As I believe I have mentioned in this space before, I am in BarBri hell. Every morning I get up, shower, get on the el, and trudge into the loop for a three and a half hour closed-circuit video lecture on one of several scintillating law topics that will be covered on the Illinois Bar Exam. After that, I get back on the el, trudge home, and lay on the couch, listlessly watching t.v. and berating myself for not doing the BarBri homework assignments.

Really the only saving grace about BarBri is that I get to regularly see my friends. We sit next to each other, pass notes, and chat during breaks. Makes the whole thing less horrible.

Except I have this one friend? Who I actually like quite a bit? Who is driving me SO BATSHIT CRAZY that I don’t know what to do. He is making me so nuts that I am tempted to sacrifice the anonymity of this blog just to call him out for all the internets to see.

But I won’t. Instead, I will call him Guido. “Guido” is punishment enough.

Guido is incapable of whispering. Seriously. He is also apparently incapable of writing notes. Most of us, when we want to make a snarky comment about something the lecturer is saying, write said snarky comment in the margins of our BarBri review books. Guido? Just says it out loud. Not in a whisper. It causes people sitting around him to shoot him looks of such disdain you would think he would take the hint. People in BarBri are very high strung, and they do not like interruptions. Guido refuses to take the hint. These people really hate Guido and, by association, his friends. I feel very awkward about being associated with snotty people who refuse to conform to social norms. I am a people pleaser. While I don’t always pay perfect attention in BarBri, I try to be courteous enough to not make it harder for other people to pay attention. Do the crossword! Do sudoku! Write notes in the margins! Text message, for all I care! But the talking? Has to stop.

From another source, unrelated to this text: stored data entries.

Crystal & Symmetry & System & Functional & Remark & Result & measured \\
\hline
Sr$_2$HgZn$_2$(PO$_4$)$_2$(TeO$_3$)$_2$ & P2$_1$/c, monoclinic & - & HSE & - & calculated direct gap E$_g$^dir 4.68 eV & - \\
Hf$_3$As$_4$ & I$\bar{4}$3d, cubic & - & r2SCAN+rVV10 & - & surface energy weighted by Wulff facet area fractions 1.15 J m⁻²; equilibrium crystal shape (ECS) flatness 1; elongation ratio of the Wulff shape 1; equilibrium crystal shape (ECS) sphericity Ψ 0.981; ΔE$_f$ (5 nm particle) -0.765 eV atom⁻¹ & - \\
Li$_2$Ca & Fd$\bar{3}$m, cubic & - & r²SCAN & - & incompressibility 16 GPa & - \\
Cs$_2$ZrCl$_6$ & Fm$\bar{3}$m, cubic & - & r2SCAN+rVV10 & - & ρ 3.45 g/cm3; formation energy ΔE$_{cp}$ relative to the most competing phases -161 meV atom⁻¹; E$_{coh}$ 4.11 eV atom⁻¹ & density 3.33 g/cm³ (cubic) \\
Sc36CP12S24 & Pmm2 & no spin & r²SCAN & - & volume per atom 18.1 Å³/atom & - \\
RbC4O3N2H4I & P21/c & - & r²SCAN & - & ρ 2.51 g/cm3; formation energy ΔE$_{cp}$ relative to the most competing phases 84 meV atom⁻¹; E$_{coh}$ 4.73 eV atom⁻¹ & - \\
zabuyelite (Li$_2$CO$_3$) & - & (001) face & r2SCAN+rVV10 & - & surface energy σ 0.36 J m⁻² & - \\
Ba$_2$MoN$_3$ & Cmce, orthorhombic & - & r²SCAN & - & magnetic moment 0.00 Bohr magnetons per atom & - \\
BaCuSiTe$_3$ & Pc, monoclinic & - & r²SCAN & - & volume per atom 32.1 Å³/atom & - \\
TiVC$_2$ & R$\bar{3}$m, rhombohedral & - & DFT-LDA & - & volume per atom 9.1 Å³/atom & - \\
Ta$_2$Pt$_3$S$_8$ (110) surface & Pbam, orthorhombic & - & r2SCAN+rVV10 & - & surface energy σ 0.36 J m⁻² & - \\
heideite (FeTi$_2$S$_4$) & - & - & r²SCAN & with most of the surface rearranged & elongation ratio of the Wulff shape 1.08; equilibrium crystal shape (ECS) flatness 1.162; Wulff area fraction of the main facet family 54 %; surface energy weighted by Wulff facet area fractions 0.52 J m⁻²; ΔE$_f$ (5 nm particle) -1.251 eV atom⁻¹; equilibrium crystal shape (ECS) sphericity Ψ 0.84 & - \\
Tb$_2$MnSbO$_7$ & Imma, orthorhombic & - & r2SCAN+U & - & E$_f$ -2.88 eV atom⁻¹ & - \\
K2Ag2GeSe4 & Fddd & - & DD-r2SCANH with spin-orbit coupling & - & calculated band gap 2.53 eV & K2Ag2GeSe4 (orthorhombic): band gap 2.0 eV \\
MgV$_3$O$_6$ & P1, triclinic & - & r2SCAN+U & - & O vacancy formation energy E$_{vac}$ at the surface 3.84 eV & - \\
chalcopyrite CdGeAs2 & I-42d & interstitial N & r2SCAN, against HSE06's band edges & - & donor energy level below the bottom of the conduction band 0.38 eV; depth of the deepest CTL from the closest band edge 0.06 eV & - \\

Today, I sat next to Guido. He kept trying to talk to me. I kept shooting him Teacher Death Stare (being a former teacher has its advantages.) At the break, I called him out. “Seriously, Guido,” I said, “I know you think I’m being prissy, but it’s annoying as hell, and it’s rude. Stop talking. Please.”

Guido looked a little wounded. I didn’t care. It was worth it if it made the talking stop.

When we came back from break, however, I realized I had not been specific enough about the need for silence generally, rather than focusing on the talking. Why? Guido had returned from the snack shop with a half-pound sized bag of wasabi peas. In loud crinkly cellophane.

crinklecrinklecrinkle…..crunch! one pea down the hatch.

crinklecrinklecrinkle….crunch! pea two.

For an hour, people. One freaking pea at a time. Loud, open-mouthed crunching. I thought the girl sitting in front of us was going to lose her mind. She actually left class early, after shooting Guido a look of death. Guido drove her out. With PEAS.

Is there a way to nicely tell a friend that you will never, under any circumstances, sit next to them in BarBri ever again?